Thai PM survives no-confidence vote

In her speech on Thursday, Yingluck Shinawatra called on the protesters to cease their protests to avoid damaging Thailand's economy further.

"Please call off the protests for the country's peace," she said. "I'm begging you ... because this doesn't make the situation any better."

Her words seem so far to have remained without great effect on the demonstrators, who have now rallied outside national police headquarters in the capital, Bangkok, where they cut power lines to the compound. They have previously taken over or surrounded several ministry buildings.

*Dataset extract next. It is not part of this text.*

0.4284], ["Ga", 0.3333, 1.0, 0.4284], ["Ga", 0.1667, 0.1667, 0.4284], ["Ga", 0.3333, 0.5, 0.4284], ["Ga", 0.5, 0.8333, 0.4284], ["Ga", 0.5, 0.3333, 0.4284], ["Ga", 0.6667, 0.6667, 0.4284], ["Ga", 0.8333, 1.0, 0.4284], ["Ga", 0.6667, 0.1667, 0.4284], ["Ga", 0.8333, 0.5, 0.4284], ["Ga", 0.0, 0.8333, 0.4284], ["Ga", 1.0, 0.3333, 0.4284], ["N", 0.0, 0.5, 0.4148], ["N", 0.1667, 0.8333, 0.4148], ["N", 0.0, 0.0, 0.4148], ["N", 0.1667, 0.3333, 0.4148], ["N", 0.3333, 0.6667, 0.4148], ["N", 0.3333, 0.1667, 0.4148], ["N", 0.5, 0.5, 0.4148], ["N", 0.6667, 0.8333, 0.4148], ["N", 0.5, 0.0, 0.4148], ["N", 0.6667, 0.3333, 0.4148], ["N", 0.8333, 0.6667, 0.4148], ["N", 0.8333, 0.1667, 0.4148], ["Ga", 0.0, 0.5, 0.3735], ["Ga", 0.1667, 0.8333, 0.3735], ["Ga", 0.0, 0.0, 0.3735], ["Ga", 0.1667, 0.3333, 0.3735], ["Ga", 0.3333, 0.6667, 0.3735], ["Ga", 0.3333, 0.1667, 0.3735], ["Ga", 0.5, 0.5, 0.3735], ["Ga", 0.6667, 0.8333, 0.3735], ["Ga", 0.5, 0.0, 0.3735], ["Ga", 0.6667, 0.3333, 0.3735], ["Ga", 0.8333, 0.6667, 0.3735], ["Ga", 0.8333, 0.1667, 0.3735], ["N", 0.1667, 0.6667, 0.3599], ["N", 0.3333, 1.0, 0.3599], ["N", 0.1667, 0.1667, 0.3599], ["N", 0.3333, 0.5, 0.3599], ["N", 0.5, 0.8333, 0.3599], ["N", 0.5, 0.3333, 0.3599], ["N", 0.6667, 0.6667, 0.3599], ["N", 0.8333, 1.0, 0.3599], ["N", 0.6667, 0.1667, 0.3599], ["N", 0.8333, 0.5, 0.3599], ["N", 0.0, 0.8333, 0.3599], ["N", 1.0, 0.3333, 0.3599], ["H", 0.3333, 1.0, 0.3384], ["H", 0.1667, 0.1667, 0.3384], ["H", 0.3333, 0.5, 0.3384], ["H", 0.5, 0.8333, 0.3384], ["H", 0.6667, 0.6667, 0.3384], ["H", 0.6667, 0.1667, 0.3384], ["H", 0.8333, 0.5, 0.3384], ["H", 0.0, 0.8333, 0.3384], ["H", 1.0, 0.3333, 0.3384], ["Ga", 0.0023, 0.5036, 0.9979], ["Ga", 0.1675, 0.8353, 0.9981], ["Ga", 0.002, 0.0041, 0.0013], ["Ga", 0.1679, 0.3388, 0.0002], ["Ga", 0.3324, 0.6674, 0.0003], ["Ga", 0.3361, 0.1696, 0.9996], ["Ga", 0.5034, 0.5008, 0.0021], ["Ga", 0.6635, 0.8301, 0.0011], ["Ga", 0.4955, 0.9957, 0.0013], ["Ga", 0.6712, 0.3368, 0.0003], ["Ga", 0.8345, 0.668, 0.9995], ["Ga", 0.8352, 0.1692, 0.0004], ["N", 0.1666, 0.6698, 0.013], ["N", 0.3312, 0.0006, 0.0133], ["N", 0.1691, 0.1711, 0.0134], ["N", 0.3355, 0.5028, 0.014], ["N", 0.499, 0.8325, 0.0144], ["N", 0.5032, 0.333, 0.0141], ["N", 0.6708, 0.6687, 0.0145], ["N", 0.8325, 0.9999, 0.0136], ["N", 0.6648, 0.1655, 0.0132], ["N", 0.8367, 0.5029, 0.0133], ["N", 0.0027, 0.8362, 0.013], ["N", 1.0, 0.3368, 0.0134], ["Ga", 0.1662, 0.6671, 0.0542], ["Ga", 0.3323, 0.9998, 0.0546], ["Ga", 0.1674, 0.1677, 0.0547], ["Ga", 0.3334, 0.5005, 0.0549], ["Ga", 0.4997, 0.8329, 0.0552], ["Ga", 0.5005, 0.3328, 0.055], ["Ga", 0.6679, 0.6671, 0.0552], ["Ga", 0.8331, 1.0, 0.0548], ["Ga", 0.6663, 0.1666, 0.0546], ["Ga", 0.8343, 0.5006, 0.0544], ["Ga", 0.0007, 0.8334, 0.0544], ["Ga", 0.0001, 0.3344, 0.0545], ["N", 0.0, 0.5, 0.0684], ["N", 0.1667, 0.8333, 0.0684], ["N", 0.0, 0.0, 0.0684], ["N", 0.1667, 0.3333, 0.0684], ["N", 0.3333, 0.6667, 0.0684], ["N", 0.3333, 0.1667, 0.0684], ["N", 0.5, 0.5, 0.0684], ["N", 0.6667, 0.8333, 0.0684], ["N", 0.5, 0.0, 0.0684], ["N", 0.6667, 0.3333, 0.0684], ["N", 0.8333, 0.6667, 0.0684], ["N", 0.8333, 0.1667, 0.0684], ["Ga", 0.0, 0.5, 0.1098], ["Ga", 0.1667, 0.8333, 0.1098], ["Ga", 0.0, 0.0, 0.1098], ["Ga", 0.1667, 0.3333, 0.1098], ["Ga", 0.3333, 0.6667, 0.1098], ["Ga", 0.3333, 0.1667, 0.1098], ["Ga", 0.5, 0.5, 0.1098], ["Ga", 0.6667, 0.8333, 0.1098], ["Ga", 0.5, 0.0, 0.1098], ["Ga", 0.6667, 0.3333, 0.1098], ["Ga", 0.8333, 0.6667, 0.1098], ["Ga", 0.8333, 0.1667, 0.1098], ["N", 0.1667, 0.6667, 0.1233], ["N", 0.3333, 1.0, 0.1233], ["N", 0.1667, 0.1667, 0.1233], ["N", 0.3333, 0.5, 0.1233], ["N", 0.5, 0.8333, 0.1233], ["N", 0.5, 0.3333, 0.1233], ["N", 0.6667, 0.6667, 0.1233], ["N", 0.8333, 1.0, 0.1233], ["N", 0.6667, 0.1667, 0.1233], ["N", 0.8333, 0.5, 0.1233], ["N", 0.0, 0.8333, 0.1233], ["N", 1.0, 0.3333, 0.1233], ["Ga", 0.1667, 0.6667, 0.1647], ["Ga", 0.3333, 1.0, 0.1647], ["Ga", 0.1667, 0.1667, 0.1647], ["Ga", 0.3333, 0.5, 0.1647], ["Ga", 0.5, 0.8333, 0.1647], ["Ga", 0.5, 0.3333, 0.1647], ["Ga", 0.6667, 0.6667, 0.1647], ["Ga", 0.8333, 1.0, 0.1647], ["Ga", 0.6667, 0.1667, 0.1647], ["Ga", 0.8333, 0.5, 0.1647], ["Ga", 0.0, 0.8333, 0.1647], ["Ga", 1.0, 0.3333, 0.1647], ["N", 0.0, 0.5, 0.1782], ["N", 0.1667, 0.8333, 0.1782], ["N", 0.0, 0.0, 0.1782], ["N", 0.1667, 0.3333, 0.1782], ["N", 0.3333, 0.6667, 0.1782], ["N", 0.3333, 0.1667, 0.1782], ["N", 0.5, 0.5, 0.1782], ["N", 0.6667, 0.8333, 0.1782], ["N", 0.5, 0.0, 0.1782], ["N", 0.6667, 0.3333, 0.1782], ["N", 0.8333, 0.6667, 0.1782], ["N", 0.8333, 0.1667, 0.1782], ["Ga", 0.0, 0.5, 0.2196], ["Ga", 0.1667, 0.8333, 0.2196], ["Ga", 0.0, 0.0, 0.2196], ["Ga", 0.1667, 0.3333, 0.2196], ["Ga", 0.3333, 0.6667, 0.2196], ["Ga", 0.3333, 0.1667, 0.2196], ["Ga", 0.5, 0.5, 0.2196], ["Ga", 0.6667, 0.8333, 0.2196], ["Ga", 0.5, 0.0, 0.2196], ["Ga", 0.6667, 0.3333, 0.2196], ["Ga", 0.8333, 0.6667, 0.2196], ["Ga", 0.8333, 0.1667, 0.2196], ["N", 0.1667, 0.6667, 0.2331], ["N", 0.3333, 1.0, 0.2331], ["N", 0.1667, 0.1667, 0.2331], ["N", 0.3333, 0.5, 0.2331], ["N", 0.5, 0.8333, 0.2331], ["N", 0.5, 0.3333, 0.2331], ["N", 0.6667, 0.6667, 0.2331], ["N", 0.8333, 1.0, 0.2331], ["N", 0.6667, 0.1667, 0.2331], ["N", 0.8333, 0.5, 0.2331], ["N", 0.0, 0.8333, 0.2331], ["N", 1.0, 0.3333, 0.2331], ["H", 0.3333, 1.0, 0.2547], ["H", 0.1667, 0.1667, 0.2547], ["H", 0.3333, 0.5, 0.2547], ["H", 0.5, 0.8333, 0.2547], ["H", 0.6667, 0.6667, 0.2547], ["H", 0.6667, 0.1667, 0.2547], ["H", 0.8333, 0.5, 0.2547], ["H", 0.0, 0.8333, 0.2547], ["H", 1.0, 0.3333, 0.2547], ["O", 0.6693, 0.6019, 0.8411], ["Sc", 0.6414, 0.1364, 0.9438], ["Y", 0.4626, 0.459, 0.8727], ["O", 0.4947, 0.0076, 0.6336], ["Sc", 0.4956, 0.12, 0.8758], ["O", 0.0102, 0.5126, 0.9591], ["O", 0.315, 0.6576, 0.9086], ["Sc", 0.5675, 0.681, 0.8184], ["O", 0.6603, 0.8367, 0.6325], ["O", 0.3091, 0.0716, 0.7865], ["O", 0.937, 0.4118, 0.9047], ["O", 0.0458, 0.8941, 0.7354], ["Sc", 0.1279, 0.0246, 0.7696], ["O", 0.3306, 0.6717, 0.9612], ["Y", 0.4619, 0.78, 0.8745], ["O", 0.9622, 0.0823, 0.6814], ["O", 0.6419, 0.4341, 0.694], ["Sc", 0.4108, 0.2671, 0.7637], ["Y", 0.5153, 0.3469, 0.9359], ["O", 0.3387, 0.6513, 0.633], ["O", 0.5231, 0.5051, 0.9641], ["O", 0.0002, 0.0094, 0.9616], ["Sc", 0.4349, 0.2962, 0.7021], ["Y", 0.8517, 0.5143, 0.9297], ["O", 0.18, 0.0662, 0.8992], ["O", 0.2064, 0.2399, 0.777], ["Y", 0.4828, 0.8163, 0.663], ["Sc", 0.86, 0.9839, 0.8281], ["O", 0.6861, 0.3508, 0.6344], ["O", 0.8647, 0.4306, 0.812], ["O", 0.5096, 0.2951, 0.8553], ["Sc", 0.3247, 0.8279, 0.9377], ["O", 0.8816, 0.5447, 0.7441], ["O", 0.6715, 0.5157, 0.9045], ["O", 0.2945, 0.1303, 0.7293], ["O", 0.268, 0.2831, 0.6829], ["Y", 0.3405, 0.4832, 0.6578], ["O", 0.9795, 0.0097, 0.795], ["O", 0.4436, 0.6391, 0.6912], ["O", 0.846, 0.6615, 0.6284], ["O", 0.1627, 0.8308, 0.6318], ["Sc", 0.0927, 0.1452, 0.8707], ["O", 0.692, 0.0264, 0.9148], ["O", 0.4514, 0.4172, 0.7358], ["O", 0.4003, 0.5898, 0.8433], ["O", 0.929, 0.1659, 0.8492], ["O", 0.1663, 0.322, 0.6312], ["Sc", 0.7419, 0.3717, 0.7214], ["Sc", 0.6655, 0.1842, 0.6587], ["O", 0.3072, 0.1454, 0.6311], ["Sc", 0.9949, 0.8166, 0.6524], ["O", 0.2508, 0.2727, 0.8442], ["Sc", 0.8018, 0.9752, 0.9423], ["Sc", 0.9479, 0.4549, 0.7741], ["Y", 0.8103, 0.1049, 0.7137], ["O", 0.9826, 0.7247, 0.904], ["O", 0.572, 0.2075, 0.9123], ["Y", 0.1572, 0.892, 0.8775], ["Y", 0.4856, 0.6353, 0.937], ["O", 0.6849, 0.3354, 0.9608], ["Sc", 0.9936, 0.1914, 0.7752], ["Sc", 0.1009, 0.0668, 0.7097], ["O", 0.8398, 0.2741, 0.752], ["Sc", 0.7019, 0.5255, 0.6556], ["O", 0.8178, 0.1516, 0.9618], ["Sc", 0.7895, 0.224, 0.8255], ["Sc", 0.8758, 0.7134, 0.7249], ["O", 0.9741, 0.9331, 0.8565], ["Sc", 0.8188, 0.0088, 0.6495], ["Y", 0.2822, 0.4262, 0.8047], ["O", 0.1476, 0.9864, 0.6751], ["O", 0.3204, 0.0164, 0.8482], ["Y", 0.4161, 0.0106, 0.7201], ["O", 0.4785, 0.9789, 0.9617], ["O", 0.3627, 0.3941, 0.9136], ["O", 0.7906, 0.2727, 0.6931], ["O", 0.6123, 0.2042, 0.8058], ["O", 0.167, 0.3493, 0.9616], ["O", 0.5231, 0.5017, 0.6351], ["Sc", 0.6524, 0.1332, 0.7701], ["O", 0.0515, 0.2325, 0.9043], ["O", 0.7227, 0.7334, 0.7375], ["Y", 0.7867, 0.7288, 0.8832], ["O", 0.592, 0.9945, 0.7387], ["O", 0.8664, 0.885, 0.9152], ["O", 0.813, 0.1669, 0.6314], ["O", 0.8684, 0.6951, 0.6826], ["Y", 0.5086, 0.6319, 0.7363], ["Y", 0.6612, 0.416, 0.8224], ["O", 0.3644, 0.9118, 0.8956], ["O", 0.9903, 0.1164, 0.738], ["O", 0.9797, 0.9803, 0.6302], ["O", 0.3418, 0.1855, 0.961], ["O", 0.5678, 0.2345, 0.744], ["O", 0.6552, 0.8589, 0.8386], ["O", 0.3429, 0.87, 0.6856], ["O", 0.676, 0.005, 0.6772], ["O", 0.1715, 0.8434, 0.9578], ["O", 0.4799, 0.1487, 0.6832], ["Sc", 0.1486, 0.1521, 0.651], ["O", 0.8574, 0.6764, 0.9607], ["Y", 0.8458, 0.2032, 0.8903], ["Y", 0.1302, 0.4656, 0.929], ["Sc", 0.322, 0.9937, 0.6555], ["O", 0.5715, 0.6916, 0.8932], ["O", 0.6763, 0.1565, 0.8601], ["O", 0.0864, 0.4019, 0.7865], ["Y", 0.1764, 0.19, 0.9368], ["Sc", 0.9934, 0.8397, 0.94], ["O", 0.4683, 0.3724, 0.8014], ["Sc", 0.3501, 0.1736, 0.8249], ["O", 0.6496, 0.8165, 0.9621], ["O", 0.4496, 0.6169, 0.7831], ["O", 0.7964, 0.1022, 0.7961]]}, "definitions": "The barrier for holes is the channel's valence edge less the insulator's, and that for electrons is the insulator's conduction edge less the channel's. By our own rule, the glass's valence edge passes over one filled level for every 20 anions, which in oxides usually puts it 0.2 to 0.7 eV under the highest, and with nitrogen can put it further. Its conduction edge passes over up to as many empty levels that are spread over fewer than ten atoms.", "run_times": ["r²SCAN and HSE06 on the channel's crystal (4 atoms): 11 s on 16 vCPUs (Intel Xeon).", "melt, quench and vibrations of the glass with PET-MAD, 6 runs (100 atoms): 2,386 to 2,491 s each on 4 vCPUs (AMD EPYC).", "r²SCAN relaxation of the glass in the DFT code, 6 runs (100 atoms): 140 to 402 s each on 16 vCPUs (AMD EPYC, Intel Xeon).", "levels of the glass in the DFT code, once with HSE06 and twice with dielectric-dependent PBE0, 6 runs (100 atoms): 221 to 456 s each on 16 vCPUs (AMD EPYC, Intel Xeon).", "melt and quench of the insulator on the channel with PET-MAD, 10 runs (282 atoms): 940 to 3,531 s each on 16 vCPUs (AMD EPYC, Intel Xeon).", "r²SCAN relaxation of the stack in the DFT code, 10 runs (372 atoms): 369 to 1,076 s each on 16 vCPUs (AMD EPYC, Intel Xeon)."]}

The protesters accuse Yingluck of being a mere marionette of her brother, Thaksin Shinawatra, who was deposed in a military coup in 2006 for alleged corruption and abuse of power.

The demonstrations are the biggest in Thailand since pro-Thaksin demonstrations in 2010 that ended in violence and a military crackdown that left more than 90 people dead.

Police spokesman Piya Uthayo said a total of about 15,000 protesters had gathered Thursday at some six locations in and around Bangkok. This is down from at least 100,000 on Sunday.

Easy victory

Yingluck's plea came after she easily defeated a no-confidence vote brought by her opponents in parliament on Thursday. She received 297 votes of support, with 134 members of parliament voting against her.

Her Pheu Thai party holds around 60 per cent of seats in parliament, so her victory was widely expected.

The drive for a no-confidence vote was led by the leader of the opposition Democrat party, Abhisit Vejjajiva, who accuses Yingluck of permitting corruption to run rampant since winning an election in July 2011 to become the counrtry's first female prime minister.

The protests at her rule come as Thailand's economy, Southeast Asia's second biggest, begins to falter. Factory output shrank for a seventh straight month in October, falling by more than most economists had expected.